WASHINGTON — On a snowy night in December 2016, clergy, parishioners and friends of St. Columba’s Episcopal Church in Washington's Tenleytown neighborhood gathered in the church’s sanctuary to make plans to provide aid to Syrian refugees and their families. Their motivation came from the grisly picture of a drowned Syrian boy that was circulating the Internet.

A little more than one year later, the same community members waited anxiously at Dulles Airport to find that the Afghan family of three they worked to sponsor was unable to set foot on American soil.

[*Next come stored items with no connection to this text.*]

Calculated properties

RPA on RPBE's orbitals, for r²SCAN's lowest face gives La(CN2)F [Cmcm] a surface energy by the RPA of 0.86 J/m².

Computed values

the cesium indium arsenide Cs6InAs3 (P21/m) was studied in DFT-PBE, where its cell volume per atom equals 42.7 Å³/atom. As measured, Cs6InAs3 (P21/m) has a volume of 39.83 Å³/atom (diffraction).
Within r2SCAN+rVV10, the indium tantalum sulfide InTaS2 (P63/mmc) is found to have a cell volume per atom of 20.6 Å³/atom.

{"formula": "ZrSnTe₄", "sg": "P3̄m1, no. 164", "case": "+0.5% (0001) biaxial strain", "xc": "rVV10", "electronic density of states near the Fermi level (within about 0.2 eV) [states/eV per atom]": 0.396}
{"formula": "Ni₂Cu₃", "sg": "I4/mmm, no. 139", "case": "uniaxially strained by +1% along [110]", "xc": "GGA-PBE", "remark": "doubtful", "electronic density of states near the Fermi level (within about 0.2 eV) [states/eV per atom]": 0.817}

tetragonal CaAl2Te4 in No. 111 by DFT (r2SCAN) (remark: doubtful) → hole mass (harmonic mean over directions) 0.870 m_e
GaN in P42/mnm by DFT (LDA) → hole mass (harmonic mean over directions) 0.810 m_e; vs lab value: GaN (phase not stated): hole mass 0.6 m_e (4 K)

According to PBEsol, Na2LaBiSeS3 [Pm] has a static relative permittivity of 32.3. According to r2SCAN, Ni3Si3Ti2Zr [P3m1, no. 156] (under biaxial strain of -1.5% in the (0001) plane) (remark: doubtful) has a static relative permittivity of 25.0. At the r2SCAN level, ordered Mg0.4Zn0.6Se0.6S0.4 [Cm, no. 8] shows a static relative permittivity of 8.1. According to PBEsol, wurtzite MgSe [P6_3mc, no. 186] has a static relative permittivity of 7.3. At the r2SCAN level, CdLiO2Rb [C2/m, no. 12] shows a static relative permittivity of 8.9. At the PBEsol level, CuInS4Si [I-4, no. 82] (under biaxial strain of -0.5% in the (001) plane) shows a static relative permittivity of 10.0. According to LDA, HIOSr [P6_3mc, no. 186] has a static relative permittivity of 7.3. At the r2SCAN level, CdMgS3Zn [R3m, no. 160] (under uniaxial strain of +2% in the [11-20] direction, other dimensions fixed) shows a static relative permittivity of 8.3. At the PBEsol level, K2LiScI6 [I4/m] shows a static relative permittivity of 16.0. At the PBEsol level, AuSe2Y [R-3m, no. 166] shows a static relative permittivity of 11.3. According to PBEsol, AcSBr [P4/nmm] (-1.2% uniaxial strain along [001]) has a static relative permittivity of 12.2. At the PBEsol level, F4O2Rb2Te [I4/m, no. 87] (-0.8% uniaxial deformation along [001]) shows a static relative permittivity of 5.6.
First-principles data

Formula & Space group & System & Method & E$_{vac}$ − E$_{CBM}$ [eV] \\
\hline
Ga$_{2}$CO & R3m & (11$\bar{2}$0) face, 4.9 Å film & r2SCAN & 4.82 \\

First-principles data

Calculations on trigonal GaAlP2 (P3m1, No. 156) with PBE yield a volume per atom of 20.9 Å³/atom.
With revTPSS, we obtain for tetragonal Ag2Hf2O5 (P4/mmm, No. 123) (remark: doubtful: it includes the strain energy of another functional's geometry) an enthalpy of formation of -2.05 eV atom⁻¹.
With PBE, we obtain for orthorhombic NbWO4 (Cmmm, No. 65) (at 4 GPa) a cell length a of 6.991 angstrom, a b-axis lattice constant of 7.053 angstrom, a cell length c of 2.776 angstrom, a ρ_calc of 8.267 g cm⁻³, an average nearest-neighbor distance of 1.994 angstrom and a shortest center-to-vertex distance in the W coordination polyhedron of 1.959 angstrom.
With PBE, we obtain for thiospinel CuTi2S4 (Fd-3m) (remark: doubtful) a density of states within about 0.4 eV of the Fermi energy of 0.479 states/eV per atom.
With LDA, we obtain for orthorhombic Ni5Al3 (Cmmm, No. 65) (-3% biaxial strain in the (001) plane, other dimensions held) (remark: doubtful: the k-mesh, or the interpolation on it, may be too coarse) a density of states within about 0.2 eV of the Fermi energy of 0.441 states/eV per atom.
In the lab, CdTe (F-43m) at ambient pressure shows a band gap of 1.5 eV (bulk). Calculations on zinc-blende CdTe (F-43m) (at 3 GPa) with PBE0@PBE yield a computed min. direct gap of 2.130 eV.
Calculations on tetragonal Na2TaNbO6 (P4/mmm, No. 123) with PBE (remark: doubtful) yield a me* of 0.40 mₑ.
As measured, ZnS (phase not stated) has a static permittivity of 8.3 (bulk value). With PBE, we obtain for hexagonal ZnS (started as wurtzite) a static dielectric constant κ of 9.2.
Calculations on hexagonal WBiI (P-6m2, No. 187) with r2SCAN yield a density of states within about 0.2 eV of the Fermi energy of 0.930 states/eV per atom.
With PBEsol, we obtain for ScCu2InO4 (C2/m) (-4.5% biaxial strain in the (010) plane, other dimensions held) a computed min. direct gap of 1.623 eV.
Calculations on orthorhombic In2B4Sb3P3 (Amm2, No. 38) with PBE+D3(BJ) yield a ρ_calc of 5.040 g cm⁻³, an average nearest-neighbor distance of 2.112 angstrom, a cell length a of 5.840 angstrom, a b-axis lattice constant of 3.257 angstrom, a cell length c of 25.33 angstrom and a mean radius of the first coordination shell around the antimony site of 2.183 angstrom.
Calculations on pyrochlore Sb2Pb2O7 (+2% uniaxial strain along [110]) with PET-OMAD-S (machine-learned potential) yield an energy relative to the unstrained structure of 2.925 meV/atom and a σ (uniaxial, tension positive) of 3.292 GPa.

Calculated properties

1. Ba2CuP2O8, (001) thin film, approximately 13 Å thick: HISS (remark: not the ground state) computed band gap 4.75 eV
2. Ca4Sb2S (I-42d), neutral interstitial calcium, relative to the pure elements, supercell of 28 atoms: PBEsol formation energy 2.86 eV
3. LaPt2Zn2 (I4/mmm), gallium at the zinc position, with 25% gallium: r2SCAN density of states within about 0.4 eV of the Fermi level 0.474 states/eV per atom
4. CaC6 (P63/mmc), lanthanum at the calcium position, substitution level 1/8: r2SCAN density of states within about 0.4 eV of the Fermi level 0.197 states/eV per atom
5. MgScZnIn (1 1 0) surface (F-43m), t_film = 12.0 Å: HSE06 (remark: doubtful) density of states within about 0.2 eV of the Fermi level 0.372 states/eV per atom
6. BaSr, (10-10) thin film, approximately 11 Å thick: r2SCAN work function 2.45 eV
7. TaCrGaC (11-20) surface (P-3m1), t_film = 7.5 Å: r2SCAN+rVV10 density of states within about 0.2 eV of the Fermi level 0.555 states/eV per atom, spin polarisation near the Fermi level 27.82 %, largest spin moment on one atom 2.604 μB
8. Ti3Co2Cu (10-10) surface (P-3m1), t_film = 3.6 Å: BEEF-vdW work function 3.77 eV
rev-vdW-DF2 gives a neutral vacant S site (site 3 of 3) in trigonal NbWS₃Se [P3m1, No. 156] (24-atom cell, μi = μi(pure element)) a defect formation energy of 3.74 eV.
DFT-LDA gives a neutral lattice vacancy (site 1 of 2) in dhcp Al (36-atom cell, μi = μi(pure element)) (remark: doubtful) a defect formation energy of 0.71 eV.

HfTi3Zn2 (space group P4mm), fixed HfTi3Cu2 cell by DFT (PBEsol) → ρ × λ parallel to the c axis 17.13 10⁻¹⁶ Ω m²
WPd2In (space group P4/mmm) by DFT (r2SCAN) → ρ × λ parallel to the c axis 10.51 10⁻¹⁶ Ω m²
AgNi2InSb (space group P3m1) by DFT (r2SCAN) → ρ × λ parallel to the c axis 25.06 10⁻¹⁶ Ω m²
TiVC (space group P4/nmm), fixed TiVN cell by DFT (PBEsol) → ρ × λ parallel to the c axis 10.41 10⁻¹⁶ Ω m²
Sc2RuNi (space group P4/mmm) by DFT (PBEsol) → ρ × λ parallel to the c axis 12.74 10⁻¹⁶ Ω m², ν_H 0.297, longitudinal sound speed in the polycrystalline material 5.756 km s⁻¹, isotropic aggregate V_S 3.091 km s⁻¹, Debye temperature derived from elastic moduli 411.6 K
Zr2Zn2GaGe (space group P-6m2) by DFT (PBEsol) → ρ × λ parallel to the c axis 10.04 10⁻¹⁶ Ω m²
HfCuGe (space group P-6m2), fixed HfCuSn cell by DFT (PBEsol) → ρ × λ parallel to the c axis 25.32 10⁻¹⁶ Ω m²
PtPdNi2Si2 (space group P4mm) by DFT (r2SCAN) → ρ × λ parallel to the c axis 35.16 10⁻¹⁶ Ω m²
CaRhGeSi2 (space group I4mm), fixed SrRhGeSi2 cell by DFT (PBEsol) → ρ × λ parallel to the c axis 15.04 10⁻¹⁶ Ω m²
Ba2Zn2SiGa (space group P-6m2) by DFT (r2SCAN) → ρ × λ parallel to the c axis 316.0 10⁻¹⁶ Ω m²
CaCuGa2Ge (space group I4mm) by DFT (PBEsol) → ρ × λ parallel to the c axis 54.53 10⁻¹⁶ Ω m²
SrPtGe3 (space group I4mm) by DFT (PBEsol) → ρ × λ parallel to the c axis 20.66 10⁻¹⁶ Ω m²
Mo4VRu (space group P4/mmm), fixed Nb4VRu cell by DFT (r2SCAN) → ρ × λ parallel to the c axis 17.32 10⁻¹⁶ Ω m²
AlLaPt (space group P4/nmm) by DFT (r2SCAN) → ρ × λ parallel to the c axis 26.18 10⁻¹⁶ Ω m²
MoCuPt (space group I4mm) by DFT (r2SCAN) → ρ × λ parallel to the c axis 15.87 10⁻¹⁶ Ω m²
LaV2Si2C (space group P4/mmm), on the lattice of LaMo2Si2C by DFT (r2SCAN) → ρ × λ parallel to the c axis 31.66 10⁻¹⁶ Ω m²
Ti3Pt2Ga (space group P4/mmm) by DFT (r2SCAN) → ρ × λ parallel to the c axis 9.906 10⁻¹⁶ Ω m²
Zn4Si (space group I-42m), fixed Au4Si cell by DFT (r2SCAN) → ρ × λ parallel to the c axis 7.818 10⁻¹⁶ Ω m²
D022 TaAl3 (space group I4/mmm) by DFT (r2SCAN) → ρ × λ parallel to the c axis 46.17 10⁻¹⁶ Ω m², mean Fermi velocity ⟨v_F⟩ 3.336 10⁵ m/s
TaNbW2C2 (space group P3m1) by DFT (r2SCAN) → ρ × λ parallel to the c axis 9.955 10⁻¹⁶ Ω m²
GaAlNAs (space group P3m1) by r²SCAN+D3(BJ)-ATM → ρ × λ parallel to the c axis 102.9 10⁻¹⁶ Ω m²
LaZr2Ga2 (space group I4/mmm) by DFT (r2SCAN) → ρ × λ parallel to the c axis 9.922 10⁻¹⁶ Ω m²
TiNi3In2 (space group P4/mmm) by DFT (r2SCAN) → ρ × λ parallel to the c axis 57.81 10⁻¹⁶ Ω m²
Nb2MoAu2 (space group I4/mmm) by DFT (r2SCAN) → ρ × λ parallel to the c axis 13.11 10⁻¹⁶ Ω m²
BaAu3B2 (space group P6/mmm) by DFT (r2SCAN) → ρ × λ parallel to the c axis 10.39 10⁻¹⁶ Ω m²
MgZrCu (space group P4/nmm) by DFT (r2SCAN) → ρ × λ parallel to the c axis 19.09 10⁻¹⁶ Ω m²
Sc2ZrAlC (space group P4/mmm) by DFT (r2SCAN) → ρ × λ parallel to the c axis 16.33 10⁻¹⁶ Ω m²
ZrNbW2Ge2 (space group P4mm), on the lattice of ZrNbV2Ge2 by DFT (r2SCAN) → ρ × λ parallel to the c axis 20.71 10⁻¹⁶ Ω m²
SrLiCu2 (space group R-3m) by DFT (r2SCAN) → ρ × λ parallel to the c axis 25.81 10⁻¹⁶ Ω m²
SrPtPdGa2 (space group I-4m2) by DFT (r2SCAN) → ρ × λ parallel to the c axis 17.09 10⁻¹⁶ Ω m²
Sc2S (space group P4/nmm) by DFT (r2SCAN) → ρ × λ parallel to the c axis 21.23 10⁻¹⁶ Ω m²
TiZn2 (space group P-3m1), fixed ScZn2 cell by DFT (r2SCAN) → ρ × λ parallel to the c axis 21.01 10⁻¹⁶ Ω m²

DFT results

We ran DFT-HSE06 on Hg₂BeTe₃ (space group Cmc2₁) and found that its calculated E_gap is 1.2 eV. We ran TASK on Ge₂SiAs₃ (space group C2/m) and found that its calculated direct–fundamental bandgap difference (TASK) is 0.37 eV.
A surface Ru atom (bonded to 9 Ru, and to Cl of the adsorbate; 1.2 Å below the adsorbate-free surface's top heavy atom) beside intact adsorbed SiH2Cl2 on Ru(0001) with a quarter monolayer of atomic oxygen adsorbed at hcp hollows in a (2×2) arrangement (areal coverage of 0.99 per square nanometer) was studied in PBEsol ΔSCF on r²SCAN+rVV10 geometries (remark: its lab check passed, but had no case like this; at best metastable, as a reacted form is lower), where its Fermi-referenced Ru 3d5/2 XPS binding energy calibrated to a single measured peak equals 279.66 eV and its XPS chemical shift of Ru 3d5/2 from the substrate component equals -0.33 eV.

The family was unable to enter the country as a result of President Trump’s executive order imposing temporary travel restrictions on residents of seven Middle Eastern countries. Under the ban, people wishing to travel to the United States from these nations, deemed “detrimental to the interests of the United States”, were unable to receive the visas they needed to actually enter the country. Some, like the family St. Columba’s members planned to sponsor, had already boarded their flight to the U.S. when the order was issued.

“My own thoughts, and the thoughts of many of our volunteers was much sadness and frustration in the seemingly uniformed way the ban was established,” said Deacon Jean Ann Wright, co-chair of St. Columba’s Refugee Response Committee. “The gospel tells us to welcome strangers, and here strangers were being turned away because of where they were born and the religion they practice.”

Rev. Amy Molina-Moore, associate rector for Formation and Pastoral Care at St. Columba’s, said she was “heartsick” among learning of the ban, and its consequent effects on the St. Columba’s community.

“This is not the America I recognize. And this is certainly not the way of Jesus the Christ,” she said in an interview with the Washington Post.

St. Columba’s Episcopal Church was one of at least five places of faith in the District to formally undergo the process of seeking and (almost) receiving a family of Syrian refugees. Their efforts have implications for the future of refugee populations in sanctuary cities across the United States. Their fears remain even as the terms of the travel ban appeared to have cooled off for a moment, after federal courts struck down the ban on the basis of its unconstitutionality.

“[President Trump’s travel ban] is also contrary to the Christian call to “welcome the stranger,” said Lois Hermann, a member of St. Columba’s and a retired State Department employee. “The ban also seems contrary to the American values of openness and welcome to immigrants that define us as a nation.”

St. Columba’s and its member churches are not the only groups wishing and willing to provide aid to immigrants en route to America. Ayuda, a D.C.-based organization, serves citizens of more than 104 countries in the world. It originally catered to immigrants from Latin American countries, but over the past year it has shifted its attention to other nations, particularly those in parts of Europe the Middle East.

Efforts to get a comment from Ayuda were not successful before the story was written. However, according to comments from their executive director on the organization’s website, Ayuda and its staff remain committed to doing all they can legally and legislatively to ensure the safety of all people living in the District of Columbia, regardless of their country of origin.

Today members of St. Columba’s are cautiously optimistic. While the temporary lifting of Trump’s travel ban allowed the family they planned to sponsor to enter the United States (under the condition that they would temporarily stay with a family member in Virginia rather than their original intended sponsor), it is unclear how long they will be able to stay or if other members of their family will be able to join them in America. For now, the family will remain in Virginia as St. Columba’s parishioners cautiously awaited the arrival of a new unit to sponsor in late February.

In spite of it all, however, Wright and others say they trust God’s plan.

“Anxiety and stress continue due to the uncertainty of the situation,” Wright said. “We’re still committed to sponsoring a family. At the end of the day, we are going to get who God sends us.”